Let $f$ be a strictly positive function. Then we can compute the Taylor expansion of $\sqrt{f(x)}$ at zero. Wolfram alpha gives the first terms as
$$\sqrt{f(x)}= \sqrt{f(0)} + \frac{f'(0)x}{2\sqrt{f(0)}}+...$$
Now, I was wondering if there is a closed representation of this as a power series? At first glance this does not look at hard, as we just apply chain and quotient-rule, but I could not come up with a closed equation.
Making the problem more general, if you consider $\sqrt[n]{f(x)}$ $$\sqrt[n]{f(x)}=f(0)^{\frac{1}{n}}+\frac{ f(0)^{\frac{1}{n}-1} f'(0)}{n}x+\frac{ f(0)^{\frac{1}{n}-2} \left(nf(0) f''(0)-n f'(0)^2+f'(0)^2\right)}{2 n^2}x^2+O\left(x^3\right)$$ which is what Wolfram Alpha gave you for $n=2$.

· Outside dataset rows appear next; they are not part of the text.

Approximate values from a learned model (not first-principles results)

## RhSbO4 in Pnc2
ML-r²SCAN+rVV10 results
E_coh per atom: 4.7 eV/atom

## Ac4Er16GeSe5 in P-4
ML-r2SCAN results
elastic stiffness C13: 34 GPa

## Li10Mg2Cd3Si5Se15S5 in P-1
ML-r²SCAN and r²SCAN+rVV10 results
refractive index n: 2.2

## magnesium zinc rhodium fluoride MgZnRh4F16 in Pnnm
ML-r2SCAN results
longitudinal speed of sound: 4.4 km/s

C₁₀H₁₀CdI₂N₂ (P2₁/c); ML-r2SCAN+rVV10; formation enthalpy: -0.10 eV/atom
Na3LiH4 (Cmmm); ML-DFT (r2SCAN) (remark: without LO-TO splitting); maximum zone-center phonon frequency (no LO-TO splitting): 1094 cm⁻¹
Values estimated by a neural network for real and hypothetical materials.

[ML-r²SCAN] tetragonal La2Mg2Fe (space group P4/mmm): cell volume per atom = 27.8 Å³/atom
[ML-r²SCAN] monoclinic K6Al2Te3Pt3O18 (space group P2_1): cell volume per atom = 15.4 Å³/atom
[ML-r²SCAN] cubic Ca4O3 (space group Pm-3m): cell volume per atom = 16.6 Å³/atom
[ML-r²SCAN] MgCoIn2 (space group Imm2): cell volume per atom = 19.2 Å³/atom
[ML-r²SCAN] triclinic Hf6PoTe2N6 (space group P-1): cell volume per atom = 18.2 Å³/atom
[ML-r²SCAN] rhombohedral Zn2GaSbO6 (space group R3): cell volume per atom = 10.4 Å³/atom
[ML-r²SCAN] tetragonal Zr10CrSb4As (space group I422): cell volume per atom = 21.3 Å³/atom
[ML-r²SCAN] rhombohedral Sr3Pd2 (space group R-3): cell volume per atom = 31.6 Å³/atom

Estimates, from a fitted model

Columns: ML-estimated Debye temperature [kelvins]; ML-estimated bulk modulus [gigapascals]; ML-estimated linear thermal expansion coefficient [10⁻⁶/K]
BaGdLiTe3, 180 32.6 17.4
Ba0.14Sr0.86Pb3, 130 36.6 21.8
FeMn2Te2, 190 36.7 15.2
La2FeAlO6, 510 183 9.4
CoNi7, 460 190 12.7
YbAs4Hf6, 260 130 9.6
P2Pt3, 240 205 9.7
LaNi2P0.72Ge1.28, 340 116 13.4
Er3Si7S [Cmcm], 410 96 11.5
Nb2.56Al1.44 [Pm-3n], 410 168 8.5
HoW2Sb4 [I4/mmm], 240 100 10.0
LuMnGe, 290 99 13.0
HoCrSi, 330 93 10.6
Cs3H6Lu, 170 13.4 22.5
Mg2Sn0.7Si0.3, 390 45.6 15.2
Yb2Pt3B, 210 169 10.9
Hf0.91Nb0.09, 190 103 7.5
Ta1.28Ru0.72, 330 257 6.4
PbNi3N, 250 153 13.1
SrMg2P2, 420 55 12.4
LaIn2Cu3Pd2, 230 102 16.0
Si2Se, 320 37.8 9.3
InSiPd2, 240 135 15.8
CI5, 100 8.4 35.8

ML estimates for materials that may not exist.

Crystal	Symmetry	Case	Theory	E_form [eV]
In2CdSiN4	Pmn21	neutral missing nitrogen atom (v_{N}), at the N-rich extreme	ML-r2SCAN meta-GGA	1.9
lanthanum rhodium niobium nitride (La3Rh4Nb4N3)	I4/mmm	neutral missing nitrogen atom (v_{N}), at the N-rich extreme	ML-r2SCAN meta-GGA	3.5
nickel titanium nitride (Ni5TiN6)	C2/m	neutral missing nitrogen atom (v_{N}), at the N-rich extreme	ML-r2SCAN meta-GGA	0.0
Ta2MoC3	I4/mmm	neutral C vacancy, C-rich	ML-r2SCAN meta-GGA	-0.3
Ta-Zn-Cu compound TaZn2Cu	I4/mmm	neutral missing copper atom (v_{Cu}), at the Cu-rich extreme	ML-r2SCAN meta-GGA	1.1
chromium oxide (CrO2)	P42/mnm	neutral missing chromium atom (v_{Cr}), at the Cr-rich extreme	ML-r2SCAN meta-GGA	8.9
gadolinium tungsten oxide (Gd2W3O12)	P213	neutral missing oxygen atom (v_{O}), at the O-rich extreme	ML-r2SCAN meta-GGA	5.4
CdAlPSe	R3m	neutral Se vacancy, Se-rich	ML-r²SCAN+rVV10	2.5
zirconium manganese germanide (Zr4Mn3Ge12)	R-3m	neutral missing manganese atom (v_{Mn}), at the Mn-rich extreme	ML-r2SCAN meta-GGA	0.8
copper tin phosphide (Cu3SnP7)	P21/m	neutral missing copper atom (v_{Cu}), at the Cu-rich extreme	ML-r2SCAN meta-GGA	1.2
RhAuSn2	P-3m1	neutral Sn vacancy, Sn-rich	ML-r2SCAN meta-GGA	2.0
cobalt vanadium sulfide (CoV2S4)	C2/m	neutral missing sulfur atom (Va_{S}), at the S-rich extreme	ML-r2SCAN meta-GGA	2.8
cadmium chromium oxide (Cd3CrO6)	Cmc21	neutral missing oxygen atom (v_{O}), at the O-rich extreme	ML-r2SCAN meta-GGA	2.4
ordered Mg0.25Zn0.75O	P-43m	neutral missing oxygen atom (v_{O}), at the O-rich extreme	ML-HSE06 hybrid DFT	4.4
aluminum lutetium nitride (Al3LuN)	Pm-3m	neutral missing nitrogen atom (v_{N}), at the N-rich extreme	ML-r2SCAN meta-GGA	2.9
GaCa2BaO4F	I4/mcm	neutral missing oxygen atom (v_{O}), at the O-rich extreme	ML-r2SCAN meta-GGA	5.1
Hf6Zn7	R-3m	neutral Hf vacancy, Hf-rich	ML-r2SCAN meta-GGA	2.3
InAgSi2P4	I-4	neutral missing silver atom (v_{Ag}), at the Ag-rich extreme	ML-r²SCAN+rVV10	1.1
tetragonal MoB	-	neutral missing molybdenum atom (v_{Mo}), at the Mo-rich extreme	ML-r2SCAN meta-GGA	2.5
zinc thulium copper oxide (Zn4Tm2Cu7O15)	Cmmm	neutral missing oxygen atom (v_{O}), at the O-rich extreme	ML-r2SCAN meta-GGA	1.8
manganese selenide (Mn5Se4)	C2/m	neutral missing manganese atom (v_{Mn}), at the Mn-rich extreme	ML-r2SCAN meta-GGA	0.5
Sr-Zn-In compound Sr2ZnIn	P4/mmm	neutral missing indium atom (v_{In}), at the In-rich extreme	ML-r2SCAN meta-GGA	1.2
yttrium bismuth oxide (Y2Bi2O7)	P21	neutral missing oxygen atom (v_{O}), at the O-rich extreme	ML-r2SCAN meta-GGA	1.1
strontium yttrium oxide (Sr2Y2O5)	P21/c	neutral missing yttrium atom (v_{Y}), at the Y-rich extreme	ML-r2SCAN meta-GGA	12.4
Sc3Rh8Cu	R3m	neutral Sc vacancy, Sc-rich	ML-r2SCAN meta-GGA	3.9
strontium gallium nitride (Sr6GaN5)	P63/mcm	neutral missing strontium atom (v_{Sr}), at the Sr-rich extreme	ML-r2SCAN meta-GGA	4.2
K3GdNbVO8	P2	neutral K vacancy, K-rich	ML-r2SCAN meta-GGA	4.1
Pd-Cu-Au compound Pd5Cu6Au	Cmmm	neutral missing copper atom (v_{Cu}), at the Cu-rich extreme	ML-r2SCAN meta-GGA	1.2
tantalum selenide (TaSe4)	C2/c	neutral missing selenium atom (v_{Se}), at the Se-rich extreme	ML-r²SCAN+rVV10	0.7
Bi7Ho7Ba19TeO46	P-3m1	neutral missing oxygen atom (v_{O}), at the O-rich extreme	ML-r2SCAN meta-GGA	1.9
platinum tin selenide (PtSnSe)	R3	neutral missing selenium atom (v_{Se}), at the Se-rich extreme	ML-r2SCAN meta-GGA	3.0
Mg-Pt-In compound Mg5PtIn	P4/mmm	neutral missing magnesium atom (v_{Mg}), at the Mg-rich extreme	ML-r2SCAN meta-GGA	0.9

A fitted model's guesses.

With ML-r²SCAN+rVV10 shifted to the HSE06 gap, we obtain for C13H11N7O3 [P2/c] an absorption coefficient at 589 nm from direct transitions of 0.0 per μm.
With ML-r²SCAN shifted to the HSE06 gap, we obtain for YMgO$_4$ [P2$_1$/c] an absorption coefficient at 589 nm from direct transitions of 0.0 per μm.
Calculations on C$_6$H$_7$N$_3$O$_2$ [P2$_1$/c] with ML-r²SCAN+rVV10 shifted to the HSE06 gap yield an absorption coefficient at 589 nm from direct transitions of 0.0 per μm.
With ML-r²SCAN+rVV10 shifted to the HSE06 gap, we obtain for C$_{12}$H$_8$BrF$_3$N$_2$O$_3$ [P$\bar{1}$] an absorption coefficient at 589 nm from direct transitions of 0.0 per μm.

Otherwise, you could consider $$f(x)=f(0)+x f'(0)+\frac{1}{2} x^2 f''(0)+O\left(x^3\right)$$ $$\sqrt[n]{f(x)}=\sqrt[n]{f(0)+x f'(0)+\frac{1}{2} x^2 f''(0)+O\left(x^3\right)}$$ and use the generalized binomial theorem writing $$\sqrt[n]{f(x)}=\sqrt[n]{f(0)}\left(1+\frac{f'(0)}{f(0)}x+\frac12 \frac{f''(0)}{f(0)}x^2+O\left(x^3\right)\right)^{\frac 1n}$$ using $$(1+z)^{\frac 1n}=1+\frac{1}{n}z+\frac{(1-n) }{2 n^2}z^2+O\left(z^3\right)$$ in which $$z=\frac{f'(0)}{f(0)}x+\frac12 \frac{f''(0)}{f(0)}x^2+O\left(x^3\right)$$ For sure, the same applies with more terms.